**WORK INSTRUCTIONS**. Repeat the entries verbatim.

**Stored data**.
Simulation summary

| Compound | Symmetry | System | Functional | Remark | Result | expt. |
|---|---|---|---|---|---|---|
| AlYZn | P6<sub>3</sub>/mmc | - | vdW-DF-cx | doubtful: the average over energy may be far from the value at the Fermi level itself, and can even change the other way | density of states within about 0.2 eV of the Fermi energy 0.591 states/eV per atom | - |
| C34H42N6NiS4 | P-1 | - | r2SCAN+D3(BJ) | - | b-axis lattice constant 8.159 Å; lattice constant c 15.86 Å; theoretical density 1.371 g/cm^3; average distance from each atom to its closest neighbor 1.165 Å; shortest Ni–neighbor distance in the first coordination shell 2.141 Å; longest Ni bond length in the first coordination shell 2.158 Å | - |
| CrNb<sub>3</sub> | P4/mmm | - | AM05 | doubtful: it includes the strain energy of another functional's geometry | ΔE<sub>f</sub> 0.1 eV per atom | - |
| Ni2Co5Cu | Cmmm | - | DFT (PBEsol) | without LO-TO splitting | top zone-centre optical mode 305 cm-1 | - |
| La2Mn2Al2C | C2/m | - | MACE-MPA-0 (machine-learned potential) | - | bulk modulus B 58 GPa | - |
| carbon ditelluride | Pbcn | +0.8% biaxial strain in the (001) plane | r2SCAN+D3(BJ) | doubtful | CBM effective mass 0.74 m_0 | - |
| CaLaCu2Si4 | Amm2 | - | DFT (PBEsol) | - | minimum optical phonon frequency ω<sub>min</sub> at the Γ point (imaginary modes negative) 27.20 cm-1 | - |
| Cd4SeSPo2 | C2 | - | hybrid DFT (HSE06) | - | cell parameter a 9.044 Å; b-axis lattice constant 12.66 Å; lattice constant c 6.395 Å; theoretical density 6.280 g/cm^3; average distance from each atom to its closest neighbor 2.670 Å | - |
| GaN<sub>4</sub>Sc<sub>3</sub> | P-6m2 | - | hybrid DFT (HSE06) | - | calculated lowest direct bandgap 2.455 eV | - |
| LiPt<sub>2</sub>Ta | P4/mmm | - | MACE-MPA-0 (machine-learned potential) | - | minimum optical phonon frequency ω<sub>min</sub> at the Γ point (imaginary modes negative) 77.01 cm-1 | - |
| GaMn<sub>4</sub>Si<sub>3</sub>Sr<sub>2</sub> | Amm2 | - | BEEF-vdW | doubtful: it includes the strain energy of another functional's geometry | ΔE<sub>f</sub> -0.3 eV per atom | - |
| Pb5SnSTeSe4 | Cm | - | hybrid DFT (HSE06) | - | calculated lowest direct bandgap 0.463 eV | - |
| Co<sub>2</sub>Nb<sub>3</sub>NiSi<sub>3</sub> | P3m1 | - | DFT-LDA | - | density of states within about 0.2 eV of the Fermi energy 0.450 states/eV per atom | - |
| Co<sub>5</sub>TaZn<sub>4</sub> | P4/mmm | on the lattice of TaPd5Zn4 | DFT-LDA | - | density of states within about 0.2 eV of the Fermi energy 1.513 states/eV per atom; spin polarization near E<sub>F</sub> -61.63 %; largest local magnetic moment (spin contribution) 1.231 μ_B | - |
| Sr2MnWO6 | P21/c | - | DFT (r2SCAN) | not the ground state | Hill shear modulus 62.95 GPa; VRH Young's modulus 164.4 GPa; largest local magnetic moment (spin contribution) 4.308 μ_B; Poisson's ratio (Voigt–Reuss–Hill average) 0.305; longitudinal sound velocity v<sub>l</sub> (polycrystalline) 5.844 km/s; speed of sound (shear waves, polycrystal) 3.093 km/s | ordered moment = 4.54 μB (for Mn, 2.4 K, neutron powder diffraction) |
| AlAu<sub>10</sub>GaSr<sub>2</sub> | P-4m2 | -3% uniaxial strain along [001] | DFT-LDA | - | density of states within about 0.4 eV of the Fermi energy 0.334 states/eV per atom | - |
| Al<sub>3</sub>CoMn<sub>2</sub> | P4/mmm | -3% biaxial strain in the (001) plane | DFT (PBEsol) | - | cell parameter a 2.684 Å; lattice constant c 10.00 Å; theoretical density 5.756 g/cm^3; average distance from each atom to its closest neighbor 2.500 Å; shortest Mn–neighbor distance in the first coordination shell 2.573 Å; longest Mn bond length in the first coordination shell 2.684 Å | - |
| MgCu2SiSSe3 | Cm | +1.6% biaxial strain in the (001) plane | DFT-LDA | - | calculated lowest direct bandgap 0.802 eV | - |
| CrCu<sub>2</sub>Fe<sub>5</sub> | I4/mmm | - | DFT (r2SCAN) | doubtful | density of states within about 0.2 eV of the Fermi energy 0.690 states/eV per atom; spin polarization near E<sub>F</sub> -61.69 %; C<sub>11</sub> 100.0 GPa; C<sub>12</sub> 106.2 GPa; C<sub>13</sub> 102.8 GPa; C<sub>33</sub> 226.5 GPa | - |
| Co<sub>2</sub>FePt | P4/mmm | - | MACE-MPA-0 (machine-learned potential) | - | bulk modulus B 202 GPa | - |
| MgSn3S2Se2 | R-3m | - | hybrid DFT (HSE06) | - | calculated energy gap 0.0 eV | - |
| Ge<sub>5</sub>Ni<sub>2</sub>Pt<sub>3</sub>Ti<sub>5</sub> | C2 | - | SOGGA | - | average volume per atom 16 Å^3/atom | - |
| Mg<sub>2</sub>N<sub>3</sub>Sb | C2/c | - | rev-vdW-DF2 | - | calculated energy gap 1.4 eV | - |
| Ni3In4Sn | P4mm | +1.5% uniaxial strain along [110] | DFT (PBEsol) | - | strain energy 1.097 meV atom⁻¹; longitudinal stress in uniaxial tension (+) or compression (−) 1.433 GPa | - |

**SOLUTION TO THE EXERCISE**.
Simulation summary

| Compound | Symmetry | System | Functional | Remark | Result | expt. |
|---|---|---|---|---|---|---|
| AlYZn | P6<sub>3</sub>/mmc | - | vdW-DF-cx | doubtful: the average over energy may be far from the value at the Fermi level itself, and can even change the other way | density of states within about 0.2 eV of the Fermi energy 0.591 states/eV per atom | - |
| C34H42N6NiS4 | P-1 | - | r2SCAN+D3(BJ) | - | b-axis lattice constant 8.159 Å; lattice constant c 15.86 Å; theoretical density 1.371 g/cm^3; average distance from each atom to its closest neighbor 1.165 Å; shortest Ni–neighbor distance in the first coordination shell 2.141 Å; longest Ni bond length in the first coordination shell 2.158 Å | - |
| CrNb<sub>3</sub> | P4/mmm | - | AM05 | doubtful: it includes the strain energy of another functional's geometry | ΔE<sub>f</sub> 0.1 eV per atom | - |
| Ni2Co5Cu | Cmmm | - | DFT (PBEsol) | without LO-TO splitting | top zone-centre optical mode 305 cm-1 | - |
| La2Mn2Al2C | C2/m | - | MACE-MPA-0 (machine-learned potential) | - | bulk modulus B 58 GPa | - |
| carbon ditelluride | Pbcn | +0.8% biaxial strain in the (001) plane | r2SCAN+D3(BJ) | doubtful | CBM effective mass 0.74 m_0 | - |
| CaLaCu2Si4 | Amm2 | - | DFT (PBEsol) | - | minimum optical phonon frequency ω<sub>min</sub> at the Γ point (imaginary modes negative) 27.20 cm-1 | - |
| Cd4SeSPo2 | C2 | - | hybrid DFT (HSE06) | - | cell parameter a 9.044 Å; b-axis lattice constant 12.66 Å; lattice constant c 6.395 Å; theoretical density 6.280 g/cm^3; average distance from each atom to its closest neighbor 2.670 Å | - |
| GaN<sub>4</sub>Sc<sub>3</sub> | P-6m2 | - | hybrid DFT (HSE06) | - | calculated lowest direct bandgap 2.455 eV | - |
| LiPt<sub>2</sub>Ta | P4/mmm | - | MACE-MPA-0 (machine-learned potential) | - | minimum optical phonon frequency ω<sub>min</sub> at the Γ point (imaginary modes negative) 77.01 cm-1 | - |
| GaMn<sub>4</sub>Si<sub>3</sub>Sr<sub>2</sub> | Amm2 | - | BEEF-vdW | doubtful: it includes the strain energy of another functional's geometry | ΔE<sub>f</sub> -0.3 eV per atom | - |
| Pb5SnSTeSe4 | Cm | - | hybrid DFT (HSE06) | - | calculated lowest direct bandgap 0.463 eV | - |
| Co<sub>2</sub>Nb<sub>3</sub>NiSi<sub>3</sub> | P3m1 | - | DFT-LDA | - | density of states within about 0.2 eV of the Fermi energy 0.450 states/eV per atom | - |
| Co<sub>5</sub>TaZn<sub>4</sub> | P4/mmm | on the lattice of TaPd5Zn4 | DFT-LDA | - | density of states within about 0.2 eV of the Fermi energy 1.513 states/eV per atom; spin polarization near E<sub>F</sub> -61.63 %; largest local magnetic moment (spin contribution) 1.231 μ_B | - |
| Sr2MnWO6 | P21/c | - | DFT (r2SCAN) | not the ground state | Hill shear modulus 62.95 GPa; VRH Young's modulus 164.4 GPa; largest local magnetic moment (spin contribution) 4.308 μ_B; Poisson's ratio (Voigt–Reuss–Hill average) 0.305; longitudinal sound velocity v<sub>l</sub> (polycrystalline) 5.844 km/s; speed of sound (shear waves, polycrystal) 3.093 km/s | ordered moment = 4.54 μB (for Mn, 2.4 K, neutron powder diffraction) |
| AlAu<sub>10</sub>GaSr<sub>2</sub> | P-4m2 | -3% uniaxial strain along [001] | DFT-LDA | - | density of states within about 0.4 eV of the Fermi energy 0.334 states/eV per atom | - |
| Al<sub>3</sub>CoMn<sub>2</sub> | P4/mmm | -3% biaxial strain in the (001) plane | DFT (PBEsol) | - | cell parameter a 2.684 Å; lattice constant c 10.00 Å; theoretical density 5.756 g/cm^3; average distance from each atom to its closest neighbor 2.500 Å; shortest Mn–neighbor distance in the first coordination shell 2.573 Å; longest Mn bond length in the first coordination shell 2.684 Å | - |
| MgCu2SiSSe3 | Cm | +1.6% biaxial strain in the (001) plane | DFT-LDA | - | calculated lowest direct bandgap 0.802 eV | - |
| CrCu<sub>2</sub>Fe<sub>5</sub> | I4/mmm | - | DFT (r2SCAN) | doubtful | density of states within about 0.2 eV of the Fermi energy 0.690 states/eV per atom; spin polarization near E<sub>F</sub> -61.69 %; C<sub>11</sub> 100.0 GPa; C<sub>12</sub> 106.2 GPa; C<sub>13</sub> 102.8 GPa; C<sub>33</sub> 226.5 GPa | - |
| Co<sub>2</sub>FePt | P4/mmm | - | MACE-MPA-0 (machine-learned potential) | - | bulk modulus B 202 GPa | - |
| MgSn3S2Se2 | R-3m | - | hybrid DFT (HSE06) | - | calculated energy gap 0.0 eV | - |
| Ge<sub>5</sub>Ni<sub>2</sub>Pt<sub>3</sub>Ti<sub>5</sub> | C2 | - | SOGGA | - | average volume per atom 16 Å^3/atom | - |
| Mg<sub>2</sub>N<sub>3</sub>Sb | C2/c | - | rev-vdW-DF2 | - | calculated energy gap 1.4 eV | - |
| Ni3In4Sn | P4mm | +1.5% uniaxial strain along [110] | DFT (PBEsol) | - | strain energy 1.097 meV atom⁻¹; longitudinal stress in uniaxial tension (+) or compression (−) 1.433 GPa | - |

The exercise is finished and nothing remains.